Barnstable County Commissioners Break Open Meeting Law – Embarrass Cape Again – Get Off Scot- Free
by Lonnie Brennan
File this under ‘Democrats protecting Democrats, again.’
After receiving complaints that the notoriously non-transparent Barnstable County Board of Regional Commissioners had again run afoul of the truth, Democrat Attorney General Maura Healey’s office waited a full seven months – until AFTER the November elections, to release their findings.
The attorney general’s office cited the three sitting Democrat commissioners with violating the Open Meeting Law, G.L. c. 30A, §§ 18-25, in a near-silently released filing of a report (via e-mail only) on Nov. 18, 2022.
According to the attorney general’s office, the commissioners had run afoul of the law at an April 6th meeting. A detailed complaint was submitted by former commissioner Ron Beaty who noted that the chair of the board had acted at the meeting on a topic which was not posted. In short, she failed to notify the public that discussion and action on a major change in recommended federal fund allocations would take place.
After reviewing the extensive notes (responses/excuses) from Barnstable Commission Chair Sheila Lyons, the Assistant Attorney General – Division of Open Government – Elizabeth Carnes Flynn, noted: “Although we credit the Chair’s assertion that she did not know definitively that the Board would need to discuss and rescind its March 30 vote to allocate ARPA funds until the morning of April 6, we find that this topic was reasonably anticipated where the Chair was actively working with the Speaker to resolve the dispute and the Chair knew that if she heard from the Speaker regarding the proposed path forward before the April 6 meeting she would raise the topic of rescinding the Board’s March 30 vote at the April 6 meeting. Therefore, we find that the Board violated the Open Meeting Law by discussing a reasonably anticipated topic during its April 6 meeting that was not included on the notice for that meeting. See OML 2016-101; OML 2014-117. ”

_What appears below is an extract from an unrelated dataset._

Computed values

orthorhombic ordered Ba0.2Sr0.8O (Immm, No. 71) by HSE06@PBE => computed energy band gap 4.10 eV
Sb2Se3 (Pnma), sheet, 1 layer by HSE06@PBE => CBM depth below vacuum 4.12 eV; vs measured: Sb2Se3 (Pnma): electron affinity = 4.15 eV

Additionally, the commissioners were called out for their lack of timely approval and posting of meeting minutes – keeping the public in the dark. Assistant attorney general wrote: “We find that the Board has not established good cause for delay in approving meeting minutes. In general, a public body’s workload does not constitute good cause for delay in approving meeting minutes.”
At the time of the complaint, 13 sets of meeting minutes were in arrears.
In her four-page letter, the assistant attorney general recapped the responses from the Commissioners during the investigation, and discounted each of the commissioner’s responses, citing why.
However, despite clear video-taped evidence readily available on YouTube, and a detailed, timely complaint, the attorney general’s office somehow took just over seven months to render an opinion (on something demonstrable provable in 10 minutes or less), until after the mid-term elections. And they waived any penalties to the commissions, as too much time had expired, and the commissioners – after being called out – had caught up with the missing 13 sets of minutes prior to the determination letter of Nov. 18, 2022.
“For the reasons stated above,” the assistant attorney general ended her letter, “we find that the Board violated the Open Meeting Law by discussing an anticipated topic that was not included on the notice for its April 6 meeting and by failing to timely approve thirteen sets of meeting minutes. We order the Board’s immediate and future compliance with the Open Meeting Law, and caution that similar future violations could be considered evidence of intent to violate the Law. Because the discussion at issue occurred in open session, is reflected in both the minutes for the April 6 meeting as well as the video recording of the April 6 meeting, and because of the time that has passed, we do not order additional remedial action. Likewise, because all thirteen sets of meeting minutes have been approved, we do not order further remedial action.”